## Your assignment
Every line of the data must be retyped exactly as it stands.

## Collected material

━━━━━━━━━━━━━━━━━━━━━━━━━━━━━━

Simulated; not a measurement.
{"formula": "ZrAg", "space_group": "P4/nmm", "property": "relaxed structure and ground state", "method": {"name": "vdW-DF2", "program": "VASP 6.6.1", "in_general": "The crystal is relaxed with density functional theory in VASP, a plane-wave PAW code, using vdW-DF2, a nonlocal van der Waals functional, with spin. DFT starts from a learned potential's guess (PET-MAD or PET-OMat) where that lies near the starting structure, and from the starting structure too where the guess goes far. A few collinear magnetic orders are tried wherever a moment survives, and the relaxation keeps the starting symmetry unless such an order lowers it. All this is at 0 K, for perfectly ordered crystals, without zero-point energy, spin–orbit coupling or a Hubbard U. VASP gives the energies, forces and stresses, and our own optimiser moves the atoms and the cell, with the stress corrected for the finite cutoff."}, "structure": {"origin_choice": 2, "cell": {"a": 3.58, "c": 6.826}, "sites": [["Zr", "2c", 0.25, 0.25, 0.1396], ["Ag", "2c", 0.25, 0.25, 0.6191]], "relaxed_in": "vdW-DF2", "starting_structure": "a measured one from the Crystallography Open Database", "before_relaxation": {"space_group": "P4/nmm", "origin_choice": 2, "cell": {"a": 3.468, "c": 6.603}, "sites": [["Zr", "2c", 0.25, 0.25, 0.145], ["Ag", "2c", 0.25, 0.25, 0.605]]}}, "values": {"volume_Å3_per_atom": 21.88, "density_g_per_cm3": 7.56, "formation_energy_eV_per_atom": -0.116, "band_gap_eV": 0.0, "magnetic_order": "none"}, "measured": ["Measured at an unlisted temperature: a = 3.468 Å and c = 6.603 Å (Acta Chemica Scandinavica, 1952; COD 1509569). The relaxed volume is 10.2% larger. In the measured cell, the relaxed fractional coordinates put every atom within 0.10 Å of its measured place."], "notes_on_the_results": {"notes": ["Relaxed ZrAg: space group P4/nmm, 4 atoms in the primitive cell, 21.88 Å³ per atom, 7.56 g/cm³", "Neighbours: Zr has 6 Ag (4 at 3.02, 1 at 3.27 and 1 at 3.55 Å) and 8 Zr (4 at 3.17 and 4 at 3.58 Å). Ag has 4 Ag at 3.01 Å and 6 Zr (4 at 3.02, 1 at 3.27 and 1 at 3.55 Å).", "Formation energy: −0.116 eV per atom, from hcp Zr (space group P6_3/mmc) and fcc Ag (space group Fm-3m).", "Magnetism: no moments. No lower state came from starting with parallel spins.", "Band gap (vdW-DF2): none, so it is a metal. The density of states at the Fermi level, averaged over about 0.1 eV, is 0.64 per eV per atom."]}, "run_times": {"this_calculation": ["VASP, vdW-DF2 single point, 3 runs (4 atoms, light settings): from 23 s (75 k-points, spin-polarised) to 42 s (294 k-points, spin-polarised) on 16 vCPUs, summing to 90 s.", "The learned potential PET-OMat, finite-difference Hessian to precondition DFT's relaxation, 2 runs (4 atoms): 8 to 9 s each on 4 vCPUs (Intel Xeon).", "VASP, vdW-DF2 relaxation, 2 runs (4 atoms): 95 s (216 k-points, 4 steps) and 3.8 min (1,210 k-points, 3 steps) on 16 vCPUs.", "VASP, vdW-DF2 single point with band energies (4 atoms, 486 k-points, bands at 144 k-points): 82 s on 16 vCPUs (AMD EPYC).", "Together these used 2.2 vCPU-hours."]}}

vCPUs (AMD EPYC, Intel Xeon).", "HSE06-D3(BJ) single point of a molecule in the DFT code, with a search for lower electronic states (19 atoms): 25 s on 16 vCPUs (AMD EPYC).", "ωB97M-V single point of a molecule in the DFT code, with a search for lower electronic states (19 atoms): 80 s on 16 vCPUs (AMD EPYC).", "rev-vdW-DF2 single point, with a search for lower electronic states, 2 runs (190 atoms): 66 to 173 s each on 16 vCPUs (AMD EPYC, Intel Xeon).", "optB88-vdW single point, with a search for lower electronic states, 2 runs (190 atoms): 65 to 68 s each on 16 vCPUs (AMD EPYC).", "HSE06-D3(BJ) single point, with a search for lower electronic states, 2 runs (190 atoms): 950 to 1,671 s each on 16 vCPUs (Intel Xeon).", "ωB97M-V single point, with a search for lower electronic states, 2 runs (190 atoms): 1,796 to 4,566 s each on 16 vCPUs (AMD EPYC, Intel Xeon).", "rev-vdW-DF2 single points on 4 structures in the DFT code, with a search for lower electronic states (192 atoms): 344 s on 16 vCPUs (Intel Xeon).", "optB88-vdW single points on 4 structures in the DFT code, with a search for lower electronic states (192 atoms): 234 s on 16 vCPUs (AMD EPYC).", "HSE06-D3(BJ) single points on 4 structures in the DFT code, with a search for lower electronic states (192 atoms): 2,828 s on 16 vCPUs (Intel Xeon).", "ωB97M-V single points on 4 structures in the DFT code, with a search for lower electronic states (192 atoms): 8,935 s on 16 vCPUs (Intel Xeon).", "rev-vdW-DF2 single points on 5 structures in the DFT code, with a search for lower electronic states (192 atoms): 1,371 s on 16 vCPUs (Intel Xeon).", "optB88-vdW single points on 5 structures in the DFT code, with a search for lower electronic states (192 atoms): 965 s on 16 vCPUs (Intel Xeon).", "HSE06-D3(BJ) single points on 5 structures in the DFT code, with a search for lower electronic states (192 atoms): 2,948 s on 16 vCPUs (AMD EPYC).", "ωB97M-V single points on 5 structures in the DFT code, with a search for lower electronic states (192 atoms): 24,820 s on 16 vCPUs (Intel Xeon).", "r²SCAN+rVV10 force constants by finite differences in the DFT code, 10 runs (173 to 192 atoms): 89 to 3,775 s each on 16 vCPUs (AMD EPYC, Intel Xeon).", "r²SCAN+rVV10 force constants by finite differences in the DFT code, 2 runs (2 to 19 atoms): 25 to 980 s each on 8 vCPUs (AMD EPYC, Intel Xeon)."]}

━━━━━━━━━━━━━━━━━━━━━━━━━━━━━━

## Result of the task
Simulated; not a measurement.
{"formula": "ZrAg", "space_group": "P4/nmm", "property": "relaxed structure and ground state", "method": {"name": "vdW-DF2", "program": "VASP 6.6.1", "in_general": "The crystal is relaxed with density functional theory in VASP, a plane-wave PAW code, using vdW-DF2, a nonlocal van der Waals functional, with spin. DFT starts from a learned potential's guess (PET-MAD or PET-OMat) where that lies near the starting structure, and from the starting structure too where the guess goes far. A few collinear magnetic orders are tried wherever a moment survives, and the relaxation keeps the starting symmetry unless such an order lowers it. All this is at 0 K, for perfectly ordered crystals, without zero-point energy, spin–orbit coupling or a Hubbard U. VASP gives the energies, forces and stresses, and our own optimiser moves the atoms and the cell, with the stress corrected for the finite cutoff."}, "structure": {"origin_choice": 2, "cell": {"a": 3.58, "c": 6.826}, "sites": [["Zr", "2c", 0.25, 0.25, 0.1396], ["Ag", "2c", 0.25, 0.25, 0.6191]], "relaxed_in": "vdW-DF2", "starting_structure": "a measured one from the Crystallography Open Database", "before_relaxation": {"space_group": "P4/nmm", "origin_choice": 2, "cell": {"a": 3.468, "c": 6.603}, "sites": [["Zr", "2c", 0.25, 0.25, 0.145], ["Ag", "2c", 0.25, 0.25, 0.605]]}}, "values": {"volume_Å3_per_atom": 21.88, "density_g_per_cm3": 7.56, "formation_energy_eV_per_atom": -0.116, "band_gap_eV": 0.0, "magnetic_order": "none"}, "measured": ["Measured at an unlisted temperature: a = 3.468 Å and c = 6.603 Å (Acta Chemica Scandinavica, 1952; COD 1509569). The relaxed volume is 10.2% larger. In the measured cell, the relaxed fractional coordinates put every atom within 0.10 Å of its measured place."], "notes_on_the_results": {"notes": ["Relaxed ZrAg: space group P4/nmm, 4 atoms in the primitive cell, 21.88 Å³ per atom, 7.56 g/cm³", "Neighbours: Zr has 6 Ag (4 at 3.02, 1 at 3.27 and 1 at 3.55 Å) and 8 Zr (4 at 3.17 and 4 at 3.58 Å). Ag has 4 Ag at 3.01 Å and 6 Zr (4 at 3.02, 1 at 3.27 and 1 at 3.55 Å).", "Formation energy: −0.116 eV per atom, from hcp Zr (space group P6_3/mmc) and fcc Ag (space group Fm-3m).", "Magnetism: no moments. No lower state came from starting with parallel spins.", "Band gap (vdW-DF2): none, so it is a metal. The density of states at the Fermi level, averaged over about 0.1 eV, is 0.64 per eV per atom."]}, "run_times": {"this_calculation": ["VASP, vdW-DF2 single point, 3 runs (4 atoms, light settings): from 23 s (75 k-points, spin-polarised) to 42 s (294 k-points, spin-polarised) on 16 vCPUs, summing to 90 s.", "The learned potential PET-OMat, finite-difference Hessian to precondition DFT's relaxation, 2 runs (4 atoms): 8 to 9 s each on 4 vCPUs (Intel Xeon).", "VASP, vdW-DF2 relaxation, 2 runs (4 atoms): 95 s (216 k-points, 4 steps) and 3.8 min (1,210 k-points, 3 steps) on 16 vCPUs.", "VASP, vdW-DF2 single point with band energies (4 atoms, 486 k-points, bands at 144 k-points): 82 s on 16 vCPUs (AMD EPYC).", "Together these used 2.2 vCPU-hours."]}}

vCPUs (AMD EPYC, Intel Xeon).", "HSE06-D3(BJ) single point of a molecule in the DFT code, with a search for lower electronic states (19 atoms): 25 s on 16 vCPUs (AMD EPYC).", "ωB97M-V single point of a molecule in the DFT code, with a search for lower electronic states (19 atoms): 80 s on 16 vCPUs (AMD EPYC).", "rev-vdW-DF2 single point, with a search for lower electronic states, 2 runs (190 atoms): 66 to 173 s each on 16 vCPUs (AMD EPYC, Intel Xeon).", "optB88-vdW single point, with a search for lower electronic states, 2 runs (190 atoms): 65 to 68 s each on 16 vCPUs (AMD EPYC).", "HSE06-D3(BJ) single point, with a search for lower electronic states, 2 runs (190 atoms): 950 to 1,671 s each on 16 vCPUs (Intel Xeon).", "ωB97M-V single point, with a search for lower electronic states, 2 runs (190 atoms): 1,796 to 4,566 s each on 16 vCPUs (AMD EPYC, Intel Xeon).", "rev-vdW-DF2 single points on 4 structures in the DFT code, with a search for lower electronic states (192 atoms): 344 s on 16 vCPUs (Intel Xeon).", "optB88-vdW single points on 4 structures in the DFT code, with a search for lower electronic states (192 atoms): 234 s on 16 vCPUs (AMD EPYC).", "HSE06-D3(BJ) single points on 4 structures in the DFT code, with a search for lower electronic states (192 atoms): 2,828 s on 16 vCPUs (Intel Xeon).", "ωB97M-V single points on 4 structures in the DFT code, with a search for lower electronic states (192 atoms): 8,935 s on 16 vCPUs (Intel Xeon).", "rev-vdW-DF2 single points on 5 structures in the DFT code, with a search for lower electronic states (192 atoms): 1,371 s on 16 vCPUs (Intel Xeon).", "optB88-vdW single points on 5 structures in the DFT code, with a search for lower electronic states (192 atoms): 965 s on 16 vCPUs (Intel Xeon).", "HSE06-D3(BJ) single points on 5 structures in the DFT code, with a search for lower electronic states (192 atoms): 2,948 s on 16 vCPUs (AMD EPYC).", "ωB97M-V single points on 5 structures in the DFT code, with a search for lower electronic states (192 atoms): 24,820 s on 16 vCPUs (Intel Xeon).", "r²SCAN+rVV10 force constants by finite differences in the DFT code, 10 runs (173 to 192 atoms): 89 to 3,775 s each on 16 vCPUs (AMD EPYC, Intel Xeon).", "r²SCAN+rVV10 force constants by finite differences in the DFT code, 2 runs (2 to 19 atoms): 25 to 980 s each on 8 vCPUs (AMD EPYC, Intel Xeon)."]}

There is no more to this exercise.